I loved this book. Honestly, I was a bit hesitant to begin with as it’s the first book in a trilogy that has so much hype but the writing and atmosphere pulled me in really quickly. The first part is a lot slower paced than I was expecting but it’s never not interesting and all of the family dynamics and the background political rumblings it sets up come into play later on. Spending the time with the characters and their relationships to begin with allowed them time to grow and really deepen. Vasya’s relationship with her older brother Alyosha (who is closest to her in age) was especially great and relatable as while he didn’t necessarily believe in the stories and magic, he believed in his sister.

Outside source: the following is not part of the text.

DFT results

N12 gives Ti substituting for Ga in Heusler Co2MnGa (Fm-3m) (1 in 8) a density of states N(E) averaged over approximately E<sub>F</sub> ± 0.4 eV of 0.611 states/eV per atom, an electron spin polarization in an energy window around E<sub>F</sub> of 63.06 %, a net spin magnetization integrated over the cell of 33.06 μ_B and a maximum local spin moment of 2.726 μ_B. r2SCAN+SOC predicts that a neutral Ga interstitial (Ga<sub>i</sub>) in tetragonal Sr<sub>2</sub>Ag<sub>3</sub>GaAl<sub>4</sub> (P-4m2) (30-atom supercell) has a density of states N(E) averaged over approximately E<sub>F</sub> ± 0.4 eV of 0.380 states/eV per atom. HSE06 predicts that Ga at the In position (Ga<sub>In</sub>) in cubic Mg<sub>7</sub>In (Fm-3m) (site fraction 1/8) (remark: doubtful) has a density of states N(E) averaged over approximately E<sub>F</sub> ± 0.4 eV of 0.359 states/eV per atom. vdW-DF-C09 gives Nb at the W position (Nb<sub>W</sub>) in orthorhombic CrWN<sub>2</sub> (Pmm2) (doped with 12.5% Nb, biaxially strained by -1.6% in the (001) plane ({10-10} in parent hexagonal indices)) a density of states N(E) averaged over approximately E<sub>F</sub> ± 0.4 eV of 0.583 states/eV per atom. HSE06 gives neutral antisite Fe on the La sublattice (Fe<sub>La</sub>) in rhombohedral La<sub>2</sub>FePdO<sub>6</sub> (R-3) (30-atom supercell) (remark: not the ground state) a density of states N(E) averaged over approximately E<sub>F</sub> ± 0.4 eV of 0.088 states/eV per atom, an electron spin polarization in an energy window around E<sub>F</sub> of -98.07 %, a net spin magnetization integrated over the cell of 17 μ_B and a maximum local spin moment of 4.097 μ_B. r2SCAN-L predicts that a neutral vacancy on the Ge sublattice (V<sub>Ge</sub>) (next to 3 Ni and 6 Ta) in hexagonal TaNiGe (P-62m) (27-atom supercell) has a density of states N(E) averaged over approximately E<sub>F</sub> ± 0.4 eV of 0.706 states/eV per atom. HSE06 predicts that monoclinic FeRu<sub>3</sub>P<sub>4</sub> (C2) has a density of states N(E) averaged over approximately E<sub>F</sub> ± 0.4 eV of 0.157 states/eV per atom and a maximum zone-centre vibrational frequency of the computational cell of 460.3 cm⁻¹. HSE06 gives neutral antisite Hf on the Mg sublattice (Hf<sub>Mg</sub>) (site 2 of 2) in tetragonal Mg<sub>3</sub>HfZr<sub>12</sub> (P4/mmm) (32-atom supercell) a density of states N(E) averaged over approximately E<sub>F</sub> ± 0.4 eV of 0.907 states/eV per atom. HSEsol gives neutral antisite Nb on the Ge sublattice (Nb<sub>Ge</sub>) in hexagonal Ti<sub>3</sub>Nb<sub>2</sub>Ge<sub>3</sub> (P6<sub>3</sub>/mcm) (32-atom supercell) a density of states N(E) averaged over approximately E<sub>F</sub> ± 0.4 eV of 0.508 states/eV per atom. WC gives In at the Ge position (In<sub>Ge</sub>) (site 3 of 3) in orthorhombic Sr<sub>2</sub>Pt<sub>3</sub>AgGe<sub>4</sub> (C222) (site fraction 1/12) a density of states N(E) averaged over approximately E<sub>F</sub> ± 0.4 eV of 0.456 states/eV per atom. HSE12s predicts that SrAgIn (P31m) has a density of states N(E) averaged over approximately E<sub>F</sub> ± 0.4 eV of 0.518 states/eV per atom. mBEEF predicts that tetragonal TiAlPt<sub>10</sub>P<sub>2</sub> (I4/mmm) has a density of states N(E) averaged over approximately E<sub>F</sub> ± 0.4 eV of 0.391 states/eV per atom and an alloy formation enthalpy from the P4/mmm parent compounds TiPt<sub>5</sub>P and AlPt<sub>5</sub>P of 1.276 meV/atom.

The Bear and the Nightingale is set in a medieval Russia where the folktales, magic and old religions are real but most people treat them as superstitions. Vasya though, has always been able to see the creatures and spirits that protect her home and the surrounding countryside while others could not. She talks to them and they talk back and as she grows older, they teach her things while she learns to keep what she can see and sense a secret because the villagers may call her a witch.

I really liked how the old religions came into conflict with the “new” religion when Konstantin, a Christian priest, arrives and starts to push the word of God. He is a character I loved to hate. Though there was the odd moment where he was so pathetic that he became almost sympathetic, he was so frustratingly righteous and stubborn that I relished in every moment where things did not go his way. He’s almost unwanted obsession with Vasya as she becomes a young woman was uncomfortable at times and their verbal sparring battles just made me like Vaya more.

Vasya is a wonderful character. The Bear and the Nightingale follows her from her birth until she is a teenager and you see from the outset, she’s been a wild child who doesn’t often do what’s expected of a girl her age. This does make her come into conflict with her family, especially her father, who wants to protect her, and her stepmother, who can’t stand her actions most of the time. Vasya can make impulsive decisions but she’s very loyal and caring and as she respects the creatures and guardians from tales, she can tell when bad things are about to happen and do her best to prepare her family for it.

The writing in The Bear and the Nightingale is excellent and often painted a vivid picture of the cold, harsh world Vasya grows up in and all the creatures are larger than life. I’ve been meaning to read this book for so long and while I’m not usually a seasonal mood reader, I’m glad I picked it up during winter when it’s cold and dark and frosty as it really added to the reading experience.

I really enjoyed The Bear and the Nightingale. It’s been a long time since I’ve been so enthralled by a story and I’m looking forward to continuing on with the trilogy. 5/5.